◆ **WHAT TO PRODUCE**
Each line of the data has to be transcribed exactly.
___ MATERIAL TO PROCESS ___
Computed values

Q: What does TASK give for MgSiS3 (C2/c, No. 15)?
A: The CBM effective mass is 0.45 m0.

Q: What does r2SCAN give for Cd5SSeTe3 (Cm) (+4.5% biaxial strain in the (001) plane, other dimensions held) (remark: doubtful: two programs disagree under PBEsol)?
A: The total energy per atom referenced to zero strain is 33.84 meV per atom.

Task: estimate the vdW-DF2 result for Zn4P (Pm-3m).
Answer: electronic density of states near the Fermi level (within about 0.2 eV) 0.510 states/eV per atom, C11 7.37 GPa, C12 14.24 GPa and C44 -1.97 GPa

Task: estimate the PET-OMAD-S (machine-learned potential) result for MgZnSiAl2 (I4mm, No. 107).
Answer: Hill shear modulus 18.05 GPa, E_VRH 49.73 GPa, C11 83.72 GPa, C12 59.33 GPa, C13 48.87 GPa and C33 139.0 GPa

Task: estimate the rVV10 result for CTe2 (Pbcn, No. 60) ((001)-plane biaxial strain: -2.4%) (remark: doubtful: the gap is so narrow that the bands may be inverted).
Answer: hole eff. mass (directional harmonic avg.) 0.224 m0

Task: estimate the PET-OMat-S (machine-learned potential) result for ordered In0.6Al0.4As (C2/m, No. 12) (remark: without LO-TO splitting).
Answer: ω_max(Γ) 212 cm^-1

Task: estimate the PBEsol result for CdZn7S7Se (P3m1).
Answer: hole eff. mass (directional harmonic avg.) 0.428 m0 and 50th-percentile optical transition energy 5.900 eV

Q: What does PBEsol+DMFT give for ordered VZrSe3.5Te0.5 (Pm, No. 6)?
A: The largest paramagnetic-state d-shell local moment at long times is 1.306 μB, the largest instantaneous d-electron local moment is 2.108 μB and the quasiparticle mass enhancement factor m*/mb is 2.039.

Q: What does CHGNet 0.3.0 (machine-learned potential) give for AgCO3 (R-3c, No. 167) ((0001) in-plane biaxial strain of +3%, no out-of-plane cell relaxation)?
A: The total energy per atom referenced to zero strain is 8.746 meV per atom and the average of the two in-plane principal stresses (tension taken as positive) is 3.677 GPa.

Q: What does r2SCAN give for Cd2AgSc (Fm-3m, No. 225)?
A: The ΔHf is -0.21 eV atom⁻¹.

Q: What does r2SCAN give for Sb7AlN4P4 (P3m1, No. 156)?
A: The ΔHf is 0.27 eV atom⁻¹.

Q: What does r2SCAN+rVV10 give for C10HgMn2O10 (P-1, No. 2) (pressurized to 1.5 GPa)?
A: The cell parameter a is 5.903 Å, the lattice constant b is 5.954 Å, the c-axis length is 9.022 Å, the density ρ is 3.139 g/cc, the ⟨dNN⟩ is 1.265 Å and the min. O–1NN distance is 1.144 Å.
As measured, C10HgMn2O10 (P-1) has a = 6.325 Å (single crystal, single-crystal X-ray diffraction, on the paper's own axes).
___
◆ **WRITTEN ANSWER**
Computed values

Q: What does TASK give for MgSiS3 (C2/c, No. 15)?
A: The CBM effective mass is 0.45 m0.

Q: What does r2SCAN give for Cd5SSeTe3 (Cm) (+4.5% biaxial strain in the (001) plane, other dimensions held) (remark: doubtful: two programs disagree under PBEsol)?
A: The total energy per atom referenced to zero strain is 33.84 meV per atom.

Task: estimate the vdW-DF2 result for Zn4P (Pm-3m).
Answer: electronic density of states near the Fermi level (within about 0.2 eV) 0.510 states/eV per atom, C11 7.37 GPa, C12 14.24 GPa and C44 -1.97 GPa

Task: estimate the PET-OMAD-S (machine-learned potential) result for MgZnSiAl2 (I4mm, No. 107).
Answer: Hill shear modulus 18.05 GPa, E_VRH 49.73 GPa, C11 83.72 GPa, C12 59.33 GPa, C13 48.87 GPa and C33 139.0 GPa

Task: estimate the rVV10 result for CTe2 (Pbcn, No. 60) ((001)-plane biaxial strain: -2.4%) (remark: doubtful: the gap is so narrow that the bands may be inverted).
Answer: hole eff. mass (directional harmonic avg.) 0.224 m0

Task: estimate the PET-OMat-S (machine-learned potential) result for ordered In0.6Al0.4As (C2/m, No. 12) (remark: without LO-TO splitting).
Answer: ω_max(Γ) 212 cm^-1

Task: estimate the PBEsol result for CdZn7S7Se (P3m1).
Answer: hole eff. mass (directional harmonic avg.) 0.428 m0 and 50th-percentile optical transition energy 5.900 eV

Q: What does PBEsol+DMFT give for ordered VZrSe3.5Te0.5 (Pm, No. 6)?
A: The largest paramagnetic-state d-shell local moment at long times is 1.306 μB, the largest instantaneous d-electron local moment is 2.108 μB and the quasiparticle mass enhancement factor m*/mb is 2.039.

Q: What does CHGNet 0.3.0 (machine-learned potential) give for AgCO3 (R-3c, No. 167) ((0001) in-plane biaxial strain of +3%, no out-of-plane cell relaxation)?
A: The total energy per atom referenced to zero strain is 8.746 meV per atom and the average of the two in-plane principal stresses (tension taken as positive) is 3.677 GPa.

Q: What does r2SCAN give for Cd2AgSc (Fm-3m, No. 225)?
A: The ΔHf is -0.21 eV atom⁻¹.

Q: What does r2SCAN give for Sb7AlN4P4 (P3m1, No. 156)?
A: The ΔHf is 0.27 eV atom⁻¹.

Q: What does r2SCAN+rVV10 give for C10HgMn2O10 (P-1, No. 2) (pressurized to 1.5 GPa)?
A: The cell parameter a is 5.903 Å, the lattice constant b is 5.954 Å, the c-axis length is 9.022 Å, the density ρ is 3.139 g/cc, the ⟨dNN⟩ is 1.265 Å and the min. O–1NN distance is 1.144 Å.
As measured, C10HgMn2O10 (P-1) has a = 6.325 Å (single crystal, single-crystal X-ray diffraction, on the paper's own axes).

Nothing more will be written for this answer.